If video is being served via HLS (which it probably is in 2018), then the manifests support redundant streams, where multiple hosts can be specified for each stream. [0]

hls.js supports this, as do many other clients. IME it works nicely for providing some client-side switching in case one of your hosts/CDNs goes down.

[0] https://developer.apple.com/library/archive/documentation/Ne...

Both HLS and DASH support redundant streams (by adding a redundant variant URL in the HLS playlist and multiple BaseURLs in the DASH manifest). It's indeed the simplest way to have the easiest way to have a fallback client-side. If you use it, you should make sure that the player supports it, and that the retry mechanisms are rightly configured (like for instance all the MaxRetry config params in hls.js: https://github.com/video-dev/hls.js/blob/master/docs/API.md#... )

"If that doesn't work" isn't the problem.

As a silly limiting example, imagine that you host Netflix on your dial-up connection as url A.

It works.

Oh, okay, right, let's set a timeout then, if it takes more than 1 second to load, we try url B.

That works, but now we've got a 1 second delay on everything. Okay, we'll update the default to be url B.

Conditions are changing all the time as a result of bottlenecks in the infrastructure moving about.

What I think you'd actually need to do is something like this - initially, fetch from multiple endpoints simultaneously with an early-cancel (so you don't waste bandwidth on the slower ones).

For N seconds you just use the fastest one (perhaps with an 'if it doesn't work' mechanism, sure).

Every N seconds you re-evaluate the fastest endpoint using the multi-fetch.

And so on and so forth.

There are better algorithms, this is back of the envelope stuff.

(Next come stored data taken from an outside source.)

LaSF [P4/nmm], substitutional bromine impurity at the fluorine site, 6.25% Br by DFT-HSE06 -> computed largest energy gap near the Fermi level 2.293 eV, computed gap between the highest occupied and lowest unoccupied levels 2.293 eV [experiment: undoped LaSF (P4/nmm): optical gap = 2.8 eV (at an unstated temperature)]
ordered Ga0.5Al1.5BP3 [C2], substitutional selenium impurity at the phosphorus site (next to 2 Al and 2 B), 1 in 18 by DFT-PBEsol -> computed largest energy gap near the Fermi level 0.535 eV, computed gap between the highest occupied and lowest unoccupied levels 0.000 eV
CuGaW2O8 [C2/c], neutral oxygen vacancy (next to 1 Ga and 1 W), 48-atom cell by DFT-PBEsol -> computed largest energy gap near the Fermi level 0.557 eV, computed gap between the highest occupied and lowest unoccupied levels 0.557 eV
BaLa2S4 [Cmcm] by DFT-HSE06 -> computed largest energy gap near the Fermi level 2.473 eV, computed gap between the highest occupied and lowest unoccupied levels 2.473 eV
ilmenite-type ZnSiO3, substitutional chromium impurity at the silicon site, 1 in 8 by DFT-HSE06 (remark: doubtful) -> computed largest energy gap near the Fermi level 2.338 eV
Li4Sr3Si2N6 [C2/m] by PBEsol+D3 -> computed largest energy gap near the Fermi level 1.973 eV, computed gap between the highest occupied and lowest unoccupied levels 1.973 eV
La2Zr2O7 [Fd-3m], substitutional selenium impurity at the oxygen site (next to 4 La), 1 in 28 by DFT-HSE06 -> computed largest energy gap near the Fermi level 5.252 eV, computed gap between the highest occupied and lowest unoccupied levels 5.252 eV
reidite (ZrSiO4) by DFT-HSE06 -> computed largest energy gap near the Fermi level 6.036 eV, computed gap between the highest occupied and lowest unoccupied levels 6.036 eV [experiment: ZrSiO4 (body-centred tetragonal, I41/amd): band gap = 6.5 eV (approximate)]
LiFePO4 [Cmcm] by DFT-HSE06 (remark: doubtful) -> computed largest energy gap near the Fermi level 3.279 eV
K2ScTlBr6 [R3], neutral potassium vacancy (site 2 of 2), 30-atom cell by DFT-HSE06 -> computed largest energy gap near the Fermi level 3.236 eV, computed gap between the highest occupied and lowest unoccupied levels 0.671 eV, net μ_spin per cell 1 μB, largest local spin magnetic moment μ_spin 0.257 μB
Sr4PBiO [I4mm] by B1WC -> computed largest energy gap near the Fermi level 1.706 eV, computed gap between the highest occupied and lowest unoccupied levels 1.706 eV
PbZrO3 [Imma], substitutional niobium impurity at the zirconium site, 1 in 6 by GAM -> computed largest energy gap near the Fermi level 2.314 eV, computed gap between the highest occupied and lowest unoccupied levels 0.000 eV
AuCuF6 [R-3] by r2SCAN0 -> computed largest energy gap near the Fermi level 0.950 eV, computed gap between the highest occupied and lowest unoccupied levels 0.950 eV
MgCO3 [P321] by DFT-HSE06 -> computed largest energy gap near the Fermi level 6.973 eV, computed gap between the highest occupied and lowest unoccupied levels 6.973 eV
Ni2SiO4 [Fd-3m], N substituting for O, 1 in 16 by r2SCANh (remark: doubtful: the run may have ended in a false, metastable or unconverged electronic or spin state) -> computed largest energy gap near the Fermi level 2.116 eV, computed gap between the highest occupied and lowest unoccupied levels 0.000 eV
Bi3InSe6 [Cm], substitutional silicon impurity at the bismuth site (site 1 of 3), 1 in 9 by DD-RSH-CAM -> computed largest energy gap near the Fermi level 0.376 eV, computed gap between the highest occupied and lowest unoccupied levels 0.376 eV, net μ_spin per cell 1 μB, largest local spin magnetic moment μ_spin 0.241 μB [experiment: Bi1.5In0.5Se3 (alloy, R-3m): band gap = 0.6 eV (film, optical)]
sodalite-type Mg4P6N12S, substitutional silver impurity at the magnesium site, 25% Ag by DFT-HSE06 -> computed largest energy gap near the Fermi level 5.070 eV, computed gap between the highest occupied and lowest unoccupied levels 0.000 eV, net μ_spin per cell 1 μB, largest local spin magnetic moment μ_spin 0.247 μB
MgCu2F8 [I422], substitutional gold impurity at the copper site, 1 in 8 by DFT-HSE06 -> computed largest energy gap near the Fermi level 2.668 eV, computed gap between the highest occupied and lowest unoccupied levels 2.668 eV
CdHg3ZnTe5 [C2], Al substituting for Hg (site 2 of 3), 1 in 9 by DFT-r2SCAN -> computed largest energy gap near the Fermi level 0.284 eV, computed gap between the highest occupied and lowest unoccupied levels 0.000 eV
LiBrF4 [I-4] by RS-DDH -> computed largest energy gap near the Fermi level 7.674 eV, computed gap between the highest occupied and lowest unoccupied levels 7.674 eV
La2YScO6 [R3], substitutional titanium impurity at the lanthanum site (site 2 of 2), 1 in 6 by DFT-HSE06 (remark: doubtful: the cell isn't fully relaxed) -> computed largest energy gap near the Fermi level 2.949 eV, computed gap between the highest occupied and lowest unoccupied levels 2.949 eV, net μ_spin per cell 1 μB, largest local spin magnetic moment μ_spin 0.837 μB
RbAgPtF6 [P312], substitutional oxygen impurity at the fluorine site, 16.7% O by DD-r2SCANH (remark: doubtful) -> computed largest energy gap near the Fermi level 5.578 eV
InGa5S6 [P3m1], substitutional aluminum impurity at the indium site, 1 in 4 by DD-RSH-CAM -> computed largest energy gap near the Fermi level 2.471 eV, computed gap between the highest occupied and lowest unoccupied levels 2.471 eV
SrCa2N2 [P-3m1], substitutional silicon impurity at the nitrogen site, 1 in 12 by DFT-PBEsol -> computed largest energy gap near the Fermi level 0.898 eV, computed gap between the highest occupied and lowest unoccupied levels 0.000 eV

You solution to bandwidth congestion is for everyone to use 3x+ more bandwidth than they need?

Is this a bot?

Firstly, I'm not solving anything. I'm explaining why fallback URLs are not equivalent to CDNs.

You don't use a CDN because your site doesn't work, you use it because it's faster.

Secondly, no, doing an occasional speed test, using data you'd be downloading anyway, then selecting an endpoint between speedtests does not increase bandwidth usage by 3x.


Some people use CDNs as regular static-site web hosts, or hosts of an SPA client JS blob when they have an otherwise-"serverless" architecture. CDNs are not always about serving large media assets.

They're not consuming 3x bandwidth if they're bailing out after downloading less then a kilobyte of a video that's tends or hundreds of megabytes in size.

That extra bandwidth is a rounding error in the grand scheme of things.

It could be important, though, for the client to signal the server to close the connection. Theoretically the connection would drop after several seconds and the server would stop transmitting, but I could imagine some middleware cheerfully downloading the whole stream and throwing it away.

The problem with with this approach is that you're only considering time to first byte, which is part of the equation especially in the case of smaller files like scripts, but in case of larger files like video segments, throughput is more important. If you only wait for 1kB to download, then you essentially measure time to first byte.

Then the instruction to stop the download is not instantaneous, so by the time you realize you have downloaded 1kB on the client side, the server might already have sent the whole video segment on the other side, so this is not the way to go in order to optimize congestion

For video you can fetch different chunks from different endpoints simultaneously, not the same chunk, therefore not wasting bandwidth at all.

This is more or less what we do with our our client-side switching solution at Streamroot: we first make sure the user has enough video segments in its buffer, and then we try to get the next video segments for different CDNs, so we're able to compare the download speeds, latency and RTT between the different CDNs without adding any overhead. You don't necessarily download the segments at the same time, but with some estimation and smoothing algoriths you're able to have some meaningful scores for each CDN. The concepts and problematics here are very close to the problematic of bandwidth estimation for HTTP Adaptive Bitrate streaming formats like HLS & DASH, because you have an instable network, and you are only able to estimate the bandwidth from discrete segment measurements. [0]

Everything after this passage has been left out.